I spent a few hours last week with some incredible boss ladies. To be honest, it's been too long since I've spent any amount of time with anyone outside of my little house. We're buried under feet of snow and let's be honest..no one wants to put actual pants on this time of year let alone go outside in public. However, this day was different. I've been craving contact with people who, like me, are running a small business and really love chatting over coffee about things like, what we struggle with and how to write a blog. I've never been a very open, social person, so this feeling was new for me. But I liked it. It's made me feel alive and successful. Being a part of this group is going to change my business...yay! (Insert heart eyes emoji)

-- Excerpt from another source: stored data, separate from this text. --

Task: estimate the DFT (r2SCAN) result for Cs6Ni3Sb2P4 (space group Cmcm, #63).
Answer: shear modulus 9 GPa and elastic modulus (E) 24 GPa

Task: estimate the DFT (r2SCAN) result for Sc7Ti4N12 (space group P-1, #2).
Answer: shear modulus 157 GPa and elastic modulus (E) 376 GPa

Simulation summary

Task: estimate the HSE06 (relaxed in HSE06) result for hydrogen interstitial defect in a-In-Zn-O, In/Zn = 5/1 (remark: a learned potential made the glass; not checked against measurements; some of its traps are shallow in r2SCAN, and may ionise in a larger cell).
Answer: SD over sites of E(OH beside 2 trapped e⁻) − E(hydride) at q = -1 0.37 eV

Task: estimate the DD-PBE0 result for interstitial hydrogen in low-density amorphous InGaZnO4 (5.24 g/cm³) (remark: a learned potential made the glass; not checked against measurements; some of its traps are shallow in r2SCAN, and may ionise in a larger cell).
Answer: SD over sites of E(OH beside 2 trapped e⁻) − E(hydride) at q = -1 0.41 eV

Task: estimate the r2SCAN result for interstitial hydrogen in amorphous indium gallium zinc oxide (In:Ga:Zn = 2:1:1) (remark: a learned potential made the glass; not checked against measurements; some of its traps are shallow in r2SCAN, and may ionise in a larger cell).
Answer: SD over sites of E(OH beside 2 trapped e⁻) − E(hydride) at q = -1 0.41 eV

Calculated properties

hybrid DFT (HSE06) gives InGaAl2O6 (Cm, #8) (-2% (010) biaxial strain) a calculated E_g^dir of 5.009 eV.

HSE06@PBE gives CdCl2 (R-3m) (+1% biaxial strain in the (0001) plane) a calculated E_g^dir of 4.801 eV. In experiments on unstrained CdCl2 (R-3m), the band gap is 6.4 eV (single crystal, near-normal-incidence reflectance).

PBEsol0 predicts that Ga2AlBAs4 (Pm, #6) (uniaxial strain ε = -0.75% along [100]) has a calculated E_g^dir of 2.006 eV.

DFT (PBE) predicts that AgCuHgI4 (P222, #16) (+1.6% (100) biaxial strain) has a calculated E_g^dir of 0.562 eV.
Fe5GaSn2 (I4/mmm, No. 139) by LDA (remark: doubtful: it relaxed to a cell whose proportions differ from the given one's by over 8%) => minimum optical phonon frequency ω_min at the Γ point (imaginary modes negative) 83.25 cm⁻¹
ordered Hf0.5Zr0.25Ti0.25O2 (P-42m, No. 111), (001) in-plane biaxial strain of -0.5% by PBEsol => minimum optical phonon frequency ω_min at the Γ point (imaginary modes negative) 101.3 cm⁻¹, mean clamped-ion dielectric constant 5.653, orientationally averaged refractive index in the long-wavelength limit 2.378, ne − no -0.002
YSb2O4Cl (P4/mmm, No. 123) by PBEsol => minimum optical phonon frequency ω_min at the Γ point (imaginary modes negative) 72.96 cm⁻¹, mean clamped-ion dielectric constant 6.322, orientationally averaged refractive index in the long-wavelength limit 2.514
ordered ScZn2.5Cd0.5 (Amm2, No. 38) by MACE-MPA-0 (machine-learned potential) => minimum optical phonon frequency ω_min at the Γ point (imaginary modes negative) 58.24 cm⁻¹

When CH<sub>3</sub>C(O)<sub>2</sub>CHC(CH<sub>3</sub>)O adsorbed on the Co (0001) facet is calculated with rev-vdW-DF2, the shortest bond from adsorbate C to surface Co is 2.03 Å, the shortest bond from adsorbate O to surface Co is 1.94 Å, the longest C-C bond length within the adsorbate is 1.56 Å and the longest C-O bond length within the adsorbate is 1.48 Å.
Cd2PCl (space group P3m1) by LDA => formation energy from the elements -0.35 eV/atom
Se₄TaW (space group P6̄m2) by LDA (remark: doubtful: it includes the strain energy of another functional's geometry) => formation energy from the elements -0.70 eV/atom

Computed values

We ran rev-vdW-DF2 on adsorbed NbCl2 on Si-terminated NbSi2(10-12) (remark: the surface itself rearranges) and found that its q_Bader(ads) is -0.32 e, its work function shift on adsorption at 1 adsorbate per 1.53 nm² is -0.14 eV and its top harmonic vibrational frequency of the adsorbed species is 281 cm^-1.
We ran r2SCAN-D4//ωB97X-D3(BJ) on the ionizing electron–Mo(PF3)5 collision in the gas phase that yields the Mo(PF3)4 cation, a neutral PF3 fragment and 2 free electrons (remark: not checked against measurements) and found that its thermodynamic threshold (T = 0 K) is 9.92 eV.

crystal; symmetry; theory; remark; ΔHf [eV/atom]
Cs3Ag2Cl3IBr; I-4m2, tetragonal; hybrid DFT (HSE06); -; -1.41
CoRh3Ni4Cu6; Pm; PET-OMat-S (machine-learned potential); -; 0.05
AgInSO; P2/m, monoclinic; DFT (PBEsol); doubtful: the cell's symmetry or starting geometry may have kept it from a lower structure; -0.63
HfTiVSi2Ge; Pmmn, orthorhombic; hybrid DFT (HSE06); -; -0.40
KAuCl2; C2/m; DFT (r2SCAN); -; -1.25
BaRuPtO6; P312, trigonal; r2SCAN+rVV10; doubtful: it includes the strain energy of another functional's geometry; -1.43
CsPbTlCl6; P312, trigonal; TM; doubtful: it includes the strain energy of another functional's geometry; -1.25
In2CoNiSb2; R3m, rhombohedral; vdW-DF-C09; doubtful: it includes the strain energy of another functional's geometry; -0.03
DFT results

At the optB88-vdW level, Ti3Fe3As2P (P-6) (remark: doubtful: it includes the strain energy of another functional's geometry) shows an energy of mixing from TiFeP and TiFeAs in the P-62m structure of 5.069 meV/atom. At the HSE06 level, Ta4Nb2Mo (Cmmm) shows a computed band gap of 0.0 eV. At the r²SCAN+SOC level, neutral Bᵢ in CaTl₃ (Pm-3m) (Ca-rich environment, 32 atoms per supercell) (remark: doubtful: it includes the strain energy of another functional's geometry) shows a formation energy of 2.4 eV. According to r²SCAN+SOC, Ge₂S₃Sb (P-1) has a density of states within about 0.4 eV of the Fermi level of 0.184 states/eV per atom. According to r²SCAN+SOC, a CuGaPt₄(1 0 0) slab (C2/m) (5.5 Å slab) has a computed band gap of 0.0 eV. According to rVV10, ordered Al₀.₅Ga₀.₅Se (Cm) (remark: doubtful: it relaxed to a cell whose proportions differ from the given one's by over 8%) has an electron effective mass of 0.12 m_e. According to PET-MAD-S 1.6 (machine-learned potential), Re_Pt (next to 12 Pt) in CuPt₇ (Fm-3m) (sublattice concentration 1/28) has a substitution energy of -0.8 eV. At the HISS+SOC level, an Al₂Ta₃(1 0 0) slab (P4/mbm) (6.9 Å slab) shows a computed band gap of 0.0 eV. At the r²SCAN+rVV10 level, neutral V_Fe (site 2 of 3) in Fe₇Ir (I4/mmm) (Ir-rich environment, 32 atoms per supercell) shows a formation energy of 2.2 eV. According to r2SCAN, Al₂As₂Ga₃InSb₄ (P1) has a mean distance from In to its 4 nearest neighbours of 2.735 Å. According to PBEsol, wurtzite aluminum arsenide has an onset of strong absorption (10 per μm) of 2.792 eV, a reflectance at 589 nm of 33.77 %, a refractive index at 589 nm of 3.772, an extinction coefficient at 589 nm of 0.094, a refractive index at 193 nm of 1.113 and an extinction coefficient at 193 nm of 2.544. When AlAs (zincblende, F-43m) is measured, the refractive index is 3 (at 900 nm, approximate). At the r2SCAN level, Mo_Mn (site 1 of 2) in MgMn₅O₈ (I-4m2) (sublattice concentration 1/10) (remark: not the ground state) shows a net spin moment of the cell of 41 μB and a largest spin moment on one atom of 4.472 μB. At the PBEsol level, neutral Bᵢ in Al₃AuCuNiZr₃ (P3) (27 atoms per supercell) shows a density of states within about 0.4 eV of the Fermi level of 0.537 states/eV per atom. At the PBEsol level, Ru substituting for Ti in Heusler TiCo2Al (Fm-3m) (1 in 8) shows a density of states within about 0.4 eV of the Fermi level of 0.626 states/eV per atom, a spin polarisation near the Fermi level of 15.27 %, a net spin moment of the cell of 11.12 μB and a largest spin moment on one atom of 1.161 μB. At the r2SCAN level, Mg substituting for Zn (5-fold site) in Ca3Cu3Zn8 (C2/m) (1 in 16) shows a lattice constant a of 13.28 Å, a lattice constant b of 9.269 Å, a lattice constant c of 4.278 Å, a mean distance from the doped site to its 5 nearest neighbours of 2.711 Å and a change in volume per atom of 2.066 %. At the BEEF-vdW level, Heusler Co₂GeMn shows a magnetic moment of 1.3 μB/atom. Experiment gives Co2GeMn (Fm-3m) a saturation moment per atom of 1.28 μB.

Just a few weeks ago if you had asked me how my business was going, I would have said things like: "I don't feel like my work is good enough". I am 100% self-taught so I've struggled a lot with it and constantly feeling inadiquite. My husband (and #1 supporter/fan) had banned me from saying anything negative about my work. I'm not going to lie, it's been hard! We are, after all, our own worst critic. But he's right..if I automatically carry that mindset around with me, what kind of an impact is that having on my work? I really had to start digging deep and remembering why I started this journey to begin with. It was time that I start taking myself seriously, and not just as a photographer, but as an adult business women. Just typing it seems funny to me...adult? Like, what a thought twist! Considering that most of the time I still view myself as a confused teen out wondering the isles of Target trying to find her place in the world. Oh wait, no that was the "adult" me...last week. How can I expect others to take me seriously if I wasn't even taking myself seriously? It was a question that I've been dodging for years, and suddenly it was staring me in the face and there was no where to run. So, as the PJ Masks always say when they are ready to be taken seriously and finish a job, "It's time to be a hero!" And yes, cartoons and puffs consume most of my days so that's just what happens to be at the front of my mind.
Since then, something inside of me has come alive. I know what I need, what I want, and what I have to do to get it. Such an empowering (and new...and terrifying) feeling!
Let's take all the "business" out of it and when it comes down to it..I just love to take pictures of pretty things! So that's what I'll keep doing because at the end of the day, that's what makes me happy. Luckily, I have some amazing people in my life who have lots of pretty things for me to take pictures of!